That's what I was afraid of.  Thanks.

Any thoughts about dirsync at that level of O365 if they decide to move
forward with the $5/mo product?

On Tue, Dec 15, 2015 at 11:29 PM, Jonathan Raper <[email protected]> wrote:

> If you’re entertaining O365, you need to ditch Outlook 2007 and get on a
> newer version. I strongly advise going with nothing less than 2013….and
> consider moving to 2016 once it is proven.

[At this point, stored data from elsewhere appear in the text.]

Calculated properties

DFT (r2SCAN) gives PtCaN (space group P4_2/mmc, no. 131) an elastic tensor component C33 of 123.7 GPa, an elastic tensor component C44 of 32.37 GPa, a polycrystalline Poisson's ratio ν (Hill average) of 0.315, a polycrystalline longitudinal sound velocity of 4.721 km s⁻¹, a transverse elastic wave velocity in the polycrystal of 2.452 km s⁻¹ and a Debye temperature from elastic constants of 318.6 K.

MACE-MPA-0 (machine-learned potential) gives CdNa2GeSe3Te (space group Cm, no. 8) an atomic volume of 29.3 Å³ per atom.

GW (G0W0 from HSE06) gives ScBN2 (space group R3m) a calculated E_g (direct) of 4.199 eV.

DFT (PBEsol) predicts that LuKO2 (space group P6_3/mmc, no. 194) has a Debye temperature from elastic constants of 386.1 K.

r²SCAN+rVV10 predicts that ordered Ru2Si0.5Ge0.5 (space group Pmn2_1, no. 31) has an atomic volume of 13.3 Å³ per atom.

HISS gives ordered Ba0.25Sr0.75PtTe (space group C2/m, no. 12) (+0.5% [010] uniaxial strain) an atomic volume of 26.9 Å³ per atom.

r²SCAN+D3(BJ) gives TaHf3S2Se4Te2 (space group P3m1, no. 156) an electronic DOS in a window of about ±0.4 eV centered on the Fermi energy of 0.390 states/eV per atom.

DFT (PBEsol) gives YHfPt6 (space group P4/mmm) a lowest Γ-point phonon frequency excluding acoustic modes (imaginary reported as negative) of 92.24 cm^-1.

hybrid DFT (HSE06) predicts that Rh2YMgSi2 (space group P-3m1, no. 164) has a calculated band-gap energy of 0.00 eV.

OFR2 gives Al5Cu2Ni2Rh (space group P4mm, no. 99) (+1% biaxial strain parallel to (001)) an electronic DOS in a window of about ±0.2 eV centered on the Fermi energy of 0.365 states/eV per atom.

TASK gives ordered In0.5Al0.5BN2 (space group P3m1, no. 156) a strong-absorption onset (α = 10 μm⁻¹) of 4.025 eV, a reflectance R at λ = 589 nm of 15.07 %, a 589 nm refractive index of 2.263, a k (589 nm) of 0.104, a 193 nm refractive index of 2.554 and a k (193 nm) of 0.598.

RPA@PBEsol predicts that TiFePd2 (space group I4/mmm) (remark: doubtful: it includes the strain energy of another functional's geometry) has a heat of formation of -0.47 eV per atom.

DFT (r2SCAN) predicts that Au2Pd6Re (space group C2/m, no. 12) (-0.5% biaxial strain parallel to (010)) has a longest center-to-vertex distance in the Pd coordination polyhedron of 2.919 angstrom and an out-of-plane strain normal to (010) of 0.697 %.

AK13 predicts that CsCl-type BaO has a harmonic mean of the directional hole effective masses of 1.177 m_0.

PET-MAD-S 1.6+D3(BJ) (machine-learned potential) predicts that NaCdInCl6 (space group P312) has a bulk modulus of 27 GPa.

r²SCAN+rVV10 predicts that RuMn5 (space group Amm2, no. 38) has an atomic volume of 10.9 Å³ per atom.

DFT (LDA) gives Ni3FeS4 (space group P-43m, no. 215) (+3% biaxial strain parallel to (001)) an electronic DOS in a window of about ±0.2 eV centered on the Fermi energy of 0.602 states/eV per atom, a spin polarisation of the electronic states near the Fermi level of 40.11 % and a largest on-site spin moment of 0.752 Bohr magnetons.

DFT (r2SCAN) gives Mo2Ti2N3 (space group I4/mmm, no. 139) an atomic volume of 10.7 Å³ per atom.

optPBE-vdW gives Be2SnPbP4 (space group I-4) a heat of formation of -0.17 eV per atom.

DFT (LDA) predicts that IrBa2N6 (space group Fm-3m, no. 225) (remark: doubtful: it includes the strain energy of another functional's geometry) has a heat of formation of 0.55 eV per atom.

DFT (LDA) predicts that Y5NiTe4 (space group I4/m) (on the lattice of Y5NiSe4) has an electronic DOS in a window of about ±0.2 eV centered on the Fermi energy of 0.601 states/eV per atom.

DFT (PBEsol) gives In6AsP5 (space group P31m, no. 157) ([11-20], [1-100] shear strain component = +3%) an energy relative to the unstrained structure of 2.234 meV/atom and a τ of 0.924 GPa.

AM05 predicts that MnP-type WP has an electronic DOS in a window of about ±0.2 eV centered on the Fermi energy of 0.404 states/eV per atom.

PBEsol+SOC predicts that Ir2FeMg (space group Fm-3m, no. 225) has an electronic DOS in a window of about ±0.2 eV centered on the Fermi energy of 0.535 states/eV per atom, a largest on-site spin moment of 3.051 Bohr magnetons and a magnitude of the largest atomic orbital magnetic moment of 0.115 Bohr magnetons.

DFT (r2SCAN) predicts that AlCr2Ta2C3 (space group P6_3/mmc, no. 194) (biaxially strained by +1% in the (0001) plane, cell otherwise fixed) has an electronic DOS in a window of about ±0.4 eV centered on the Fermi energy of 0.242 states/eV per atom, a spin polarisation of the electronic states near the Fermi level of -5.24 % and a largest on-site spin moment of 1.748 Bohr magnetons.

hybrid DFT (HSE06) gives a freestanding sheet of AmOBr (biaxially strained in plane by +2.25%) a largest on-site spin moment of 5.377 Bohr magnetons.

DFT (r2SCAN) gives Ag3PS4 (space group Pmn21) (-3.6% uniaxial strain along [010], other dimensions held) a harmonic mean of the directional hole effective masses of 1.082 m_0, an energy relative to the unstrained structure of 7.733 meV/atom and a tension-positive uniaxial stress of -3.161 GPa.

DFT (LDA) predicts that CoCdO2 (space group P4/mmm, no. 123) has an electronic DOS in a window of about ±0.2 eV centered on the Fermi energy of 1.204 states/eV per atom, an avg. Fermi velocity v_F of 1.006 10⁵ m/s, a spin polarisation of the electronic states near the Fermi level of -96.26 % and a largest on-site spin moment of 2.505 Bohr magnetons.

optB88-vdW predicts that PdSn3 (space group Pmmn) (-1% biaxial strain in the (001) plane) (remark: doubtful: the k-mesh, or the interpolation on it, may be too coarse) has an electronic DOS in a window of about ±0.2 eV centered on the Fermi energy of 0.463 states/eV per atom.

PET-MAD-S 1.6 (machine-learned potential) gives MgC2 (space group P4_2/mnm, no. 136) (-0.75% biaxial strain parallel to (110)) an energy relative to the unstrained structure of 0.935 meV/atom and a ⟨σ_∥⟩ (tension positive) of -1.583 GPa.

DFT (r2SCAN) predicts that Ni9Fe2Si (space group P4/mmm, no. 123) has an atomic volume of 10.7 Å³ per atom.

DFT (r2SCAN) gives BiAlPt2ZrHf (space group I-4, no. 82) (-2% [001] uniaxial strain) a length of lattice vector a of 6.388 angstrom, a unit-cell edge length c of 12.41 angstrom, a D_calc of 11.75 g/cm^3, a mean nearest-neighbor separation of 2.665 angstrom, a minimum first-shell distance around Bi of 2.810 angstrom and a longest center-to-vertex distance in the Bi coordination polyhedron of 3.194 angstrom.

Formula & Space group & Method & Result \\
\hline
hexagonal AgSn3Ti5 & P6_3/mcm & r²SCAN & density of states at the Fermi level with spin-orbit coupling 0.61 per eV per atom \\
KTl2Sb & Cmcm & r²SCAN+rVV10 & density of states at the Fermi level with spin-orbit coupling 0.19 per eV per atom \\
orthorhombic Pd3Sb & Pmmn & r²SCAN & density of states at the Fermi level with spin-orbit coupling 0.51 per eV per atom \\
HfTa2Ru & Immm & r²SCAN & density of states at the Fermi level with spin-orbit coupling 0.46 per eV per atom; cohesive energy including spin-orbit coupling 7.16 eV atom⁻¹ \\
tetragonal AlPt2Zn & P4/mmm & r²SCAN & density of states at the Fermi level with spin-orbit coupling 0.21 per eV per atom; cohesive energy including spin-orbit coupling 4.64 eV atom⁻¹ \\
monoclinic Hf2SbSe6 & C2/m & r²SCAN+rVV10 & density of states at the Fermi level with spin-orbit coupling 0.22 per eV per atom \\
MgFeIr2 & Fm-3m & r²SCAN & density of states at the Fermi level with spin-orbit coupling 0.35 per eV per atom; cohesive energy including spin-orbit coupling 5.04 eV atom⁻¹ \\
monoclinic Bi3Pt2Sn & Pm & r²SCAN+rVV10 & density of states at the Fermi level with spin-orbit coupling 0.27 per eV per atom \\
trigonal Ce2O6Pa & P-3m1 & r²SCAN & density of states at the Fermi level with spin-orbit coupling 0.61 per eV per atom \\
K2Pa2PuSe6 & C2/m & r²SCAN+rVV10 & density of states at the Fermi level with spin-orbit coupling 0.52 per eV per atom \\
orthorhombic BiS4SbTl2 & Imma & r²SCAN+rVV10 & density of states at the Fermi level with spin-orbit coupling 0.02 per eV per atom \\
cubic Au2InMg & Fm-3m & r²SCAN & density of states at the Fermi level with spin-orbit coupling 0.26 per eV per atom \\
Ce2PI2 & P-3m1 & r²SCAN+rVV10 & density of states at the Fermi level with spin-orbit coupling 0.46 per eV per atom \\
Sr2PdSn8 & P4/mmm & r²SCAN & density of states at the Fermi level with spin-orbit coupling 0.37 per eV per atom \\
tetragonal AuLaPtSi2 & P4/nmm & r²SCAN & density of states at the Fermi level with spin-orbit coupling 0.30 per eV per atom \\
orthorhombic Al9Hf2Ir3 & Cmcm & r²SCAN & density of states at the Fermi level with spin-orbit coupling 0.11 per eV per atom; cohesive energy including spin-orbit coupling 5.36 eV atom⁻¹ \\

Simulation summary

VNi4Cu3 (I4/mmm, No. 139) by r2SCAN -> bare intraband plasma frequency ħω_p 3.46 eV, lowest plasmon energy ħω_pl 11.39 eV, −ε1/ε2 at 633 nm 0.53, solar energy absorption of an opaque layer 31 %, fraction of daylight transmitted by a 10-nm-thick film 14 %, width of the energy range where the principal components of Re ε differ in sign 0.00 eV
CaAg2Zn10 (Fmmm, No. 69) by r2SCAN -> density of states at the Fermi level 0.35 per eV per atom
LaCuGaGe2 (I-4m2) by r2SCAN -> L* (CIELAB colour) 79, CIE a* 2, color parameter b* -1, CIE 1976 a,b chroma 2
V12AuGe3 (Pmmm, No. 47) by r2SCAN -> average QTAIM atomic volume of V 11.8 Å^3, average QTAIM atomic volume of Au 22.1 Å^3, average QTAIM atomic volume of Ge 18.6 Å^3
Tl2TeS3 (Pnma, No. 62) by r²SCAN+rVV10 shifted to the HSE06 gap -> refractive index along the a axis at 589 nm 3.53, n (E ∥ b, λ = 589 nm) 4.00, n (E ∥ c, λ = 589 nm) 3.64
Pd8In2P (Immm, No. 71) by r2SCAN -> L* (CIELAB colour) 81, CIE a* 0.00, color parameter b* 7, CIE 1976 a,b chroma 7
HoRhIn (P-62m) by r2SCAN -> principal component of the electric field gradient at the indium site -2.62 ×10²¹ V/m², quadrupole asymmetry parameter for indium 0.26, In quadrupolar coupling magnitude 48.8 MHz, highest nuclear quadrupole resonance frequency of indium 8.09 MHz
Mn4Zn9 (I-43m, No. 217) by r2SCAN -> magnetic moment per atom 0.54 μB/atom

DFT results

Compound  Symmetry  Case  Method  Remark  Theoretical strength as a fraction of the modulus of elasticity E
GeTe  R3m  polar rhombohedral structure, in tension along [10-10], other stresses relaxed  r2SCAN meta-GGA  this method missed its lab check; the functionals may not fail in the same way  0.017
NiSi  Pnma, No. 62  MnP-type, b < a < c, uniaxial tension along [100], all other stress components relaxed  r2SCAN meta-GGA  this method missed its lab check; not well converged with the k-mesh, so an early peak may not be real  0.029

Calculated properties

Crystal	Symmetry	System	Functional	Remark	Formation energy from the elements [eV atom⁻¹]	measured
Ag3TlGa2Se6	I-4	-	DFT (PBEsol)	-	-0.3	-
Mo2Re2S7Te	Pm	-	r²SCAN+D3(BJ)	-	-0.7	-
Al$_2$BiSb	R$\bar{3}$m, no. 166	-	rSCAN	doubtful: it includes the strain energy of another functional's geometry	0.1	-
TiNi2Al	P4/mmm	-	r2SCAN meta-GGA	-	-0.5	-
SeSn$_4$Te$_4$Zn	R3m, no. 160	-	PET-MAD-S 1.6 (machine-learned potential)	doubtful: it relaxed to a cell whose proportions differ from the given one's by over 8%	-0.3	-
BrCa$_4$HN$_2$	R$\bar{3}$m, no. 166	-	DFT-LDA	-	-1.4	-
F$_6$KRu	R$\bar{3}$, no. 148	-	HSE06 hybrid DFT	doubtful: it includes the strain energy of another functional's geometry	-2.2	-
NiRuSi$_3$V	Pmm2, no. 25	-	DFT (PBEsol)	-	-0.4	-
C$_{14}$H$_{10}$Al$_2$Cl$_4$O$_4$	P$\bar{1}$, no. 2	-	HSE06+D3(BJ)	-	-0.6	-
Al$_2$W$_5$	R$\bar{3}$m, no. 166	-	RPA@r²SCAN	-	0.1	-
Cl$_4$Cs$_2$I$_2$Sn	I4/mmm, no. 139	-	BLYP	-	-1.5	-
Co$_4$InNi	P$\bar{6}$m2, no. 187	-	r²SCAN+rVV10	-	0.3	-
B$_2$Fe$_5$Zr	Immm, no. 71	FM	TM	doubtful: it includes the strain energy of another functional's geometry	-0.4	-
As$_3$In$_7$P$_2$Sb$_2$	R3m, no. 160	-	TM	doubtful: it includes the strain energy of another functional's geometry	-0.1	-
GaYZn	P6$_3$/mmc, no. 194	-	DFT (PBEsol)	-	-0.6	-
Rh6Pt	C2/m	-	optB86b-vdW	doubtful: it includes the strain energy of another functional's geometry	0.0	-
As$_4$Hf$_2$Pd	P$\bar{4}$m2, no. 115	-	DFT (PBEsol)	-	-0.7	-
V2Ni	I4/mcm	-	DFT-LDA	doubtful: it includes the strain energy of another functional's geometry	0.0	-
Al4GaP3As2	Cm	-	PET-MAD-S 1.6 (machine-learned potential)	-	-0.6	-
Cd$_3$S$_2$Se$_2$Zn	P3m1, no. 156	-	vdW-DF	-	-0.8	-
Ce$_3$Te$_4$	I$\bar{4}$3d, no. 220	-	DFT-LDA	-	-1.3	formation enthalpy -1140 kJ/mol, or -1.69 eV/atom (calorimetry)
Rb$_2$Sb$_2$Si	Ibam, no. 72	-	DFT-LDA	-	-0.3	-
Ag$_2$SeSiTe$_3$Zn	Cm, no. 8	-	DFT (PBEsol)	-	-0.1	-
Ga$_2$Np	Fd$\bar{3}$m, no. 227	-	MACE-MPA-0 (machine-learned potential)	-	-0.2	-
CoMnMoZn	F$\bar{4}$3m, no. 216	-	RPA@PBEsol	doubtful: it includes the strain energy of another functional's geometry	0.1	-
Hf$_3$O$_{12}$RuSr$_4$	P4/mmm, no. 123	-	r2SCAN meta-GGA	-	-3.3	-
Mg$_3$Se$_2$Sn$_3$Te$_4$	C2/m, no. 12	-	revTPSS	doubtful: it includes the strain energy of another functional's geometry	-0.7	-
TaMnIrRh	I-4m2	-	TM	doubtful: it includes the strain energy of another functional's geometry	-0.4	-
Cl$_3$FK$_2$V	Immm, no. 71	FM	DFT (PBEsol)	-	-1.9	-
As$_3$CdIn$_2$PSn	P1, no. 1	-	SOGGA11	doubtful: it includes the strain energy of another functional's geometry	-0.1	-
CrCuPd$_2$	Fmmm, no. 69	-	r2SCAN meta-GGA	-	-0.1	-
CsKPdSi$_2$	P$\bar{6}$m2, no. 187	-	r2SCAN meta-GGA	-	-0.1	-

compound; symmetry; system; functional; result
cubic Rb2PdH6; Fm-3m, #225; -; WC; volume per atom 16.9 Å³ per atom
TaW3Se8; Pmm2; -0.8% biaxial strain in the (010) plane; r2SCAN+D3(BJ); "maximum distance from W to its first-shell neighbors 2.538 Å; ε_⊥ (normal to the (010) plane) 0.303 %"
tetragonal Ti2Co2Ag; P4/mbm, #127; -; r²SCAN; "elastic constant C33 312.4 GPa; elastic constant C44 63.49 GPa; Hill-averaged Poisson ratio 0.309; polycrystalline longitudinal elastic wave velocity v_l 5.834 km s⁻¹; transverse elastic wave velocity in the polycrystal 3.069 km s⁻¹; elastic-constant Debye temperature T_D 426.4 K"
orthorhombic Al2In2SbTe3; Imm2, #44; -; PBEsol; "cell length a 5.937 Å; lattice constant b 5.991 Å; c-axis lattice parameter 11.86 Å; density ρ 6.203 g/cc; nearest-neighbor distance averaged over all atoms 2.866 Å"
With r²SCAN+rVV10 with PBEsol's Born charges and ε∞, we obtain for rutile TiO2 with 2 Y for Ti and 1 O vacancy in 8 formula units (lowest arrangement found, (110) film clamped to the lattice of IrO2, space group Cm, the ideal rutile cell's axes a ≤ b, single domain at 0 K and fixed strain) (remark: this method missed its lab check; the rutile cell is partly reconstructed; functionals disagree on how polar it is; for one orientation of the dopants; the cell is polar, so this may be a frozen ferroelectric's response; undoped rutile TiO2 comes out much too soft) an average static dielectric constant of 51.0, a static out-of-plane permittivity of 15.8, a total (electronic + ionic) dielectric constant along a of 25.8, a static permittivity in the b direction of 33.0 and a zero-frequency relative permittivity for E ∥ c of 94.3.
Calculations on La-doped, O-deficient tetragonal ZrO2 (P42/nmc) with La on 6.25% of cation sites and compensating vacancies on 1.56% of O sites (clamped to the polar phase's (001) plane at -3% biaxial strain, in its own lowest orientation, one quasi-random Zr30La2O63 cell) with r²SCAN+rVV10 (remark: this method missed its lab check; functionals disagree widely) yield a mean static dielectric constant at fixed strain of 43.3, an out-of-plane static permittivity at constant strain, with the four-fold axis perpendicular to the film of 19.8, a lowest principal static dielectric constant at constant strain of 19.8, an intermediate principal static dielectric constant at constant strain of 49.1 and a maximum principal static dielectric constant, strain-clamped of 61.1.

I’ve seen some quirkiness with
> 2010 and O365.
>
>
>
> http://windowsitpro.com/blog/why-exchange-2016-ignores-outlook-2007
>
>
>
> from that article “Exchange 2016 supports the same set of Outlook clients
> as Exchange Online does“
>
>
>
> Jonathan
>
>
>
> *From:* [email protected] [mailto:
> [email protected]] *On Behalf Of *Richard Stovall
> *Sent:* Tuesday, December 15, 2015 10:04 PM
> *To:* [email protected]
> *Subject:* [Exchange] O365 and standalone Outlook
>
>
>
> I have a garage client that is thinking about moving to O365's $5/mo plan
> for e-mail hosting.  My Google-fu is failing me at the moment, and I can't
> seem to find the minimum version of Outlook required to connect via RPC
> over HTTPS/Outlook Anywhere/whatever-they're-calling-it-now.  Does anyone
> know for sure if Outlook 2007 and newer will work?
>
>
>
> Thank you.  This will be my first foray into O365 land and I'm sure this
> won't be the last question.
>
>
>
> Cheers,
>
> RS
>
>
>
> PS  Dirsync works at this level, right?  Even the password hash option
> that requires people to sign in to Outlook manually?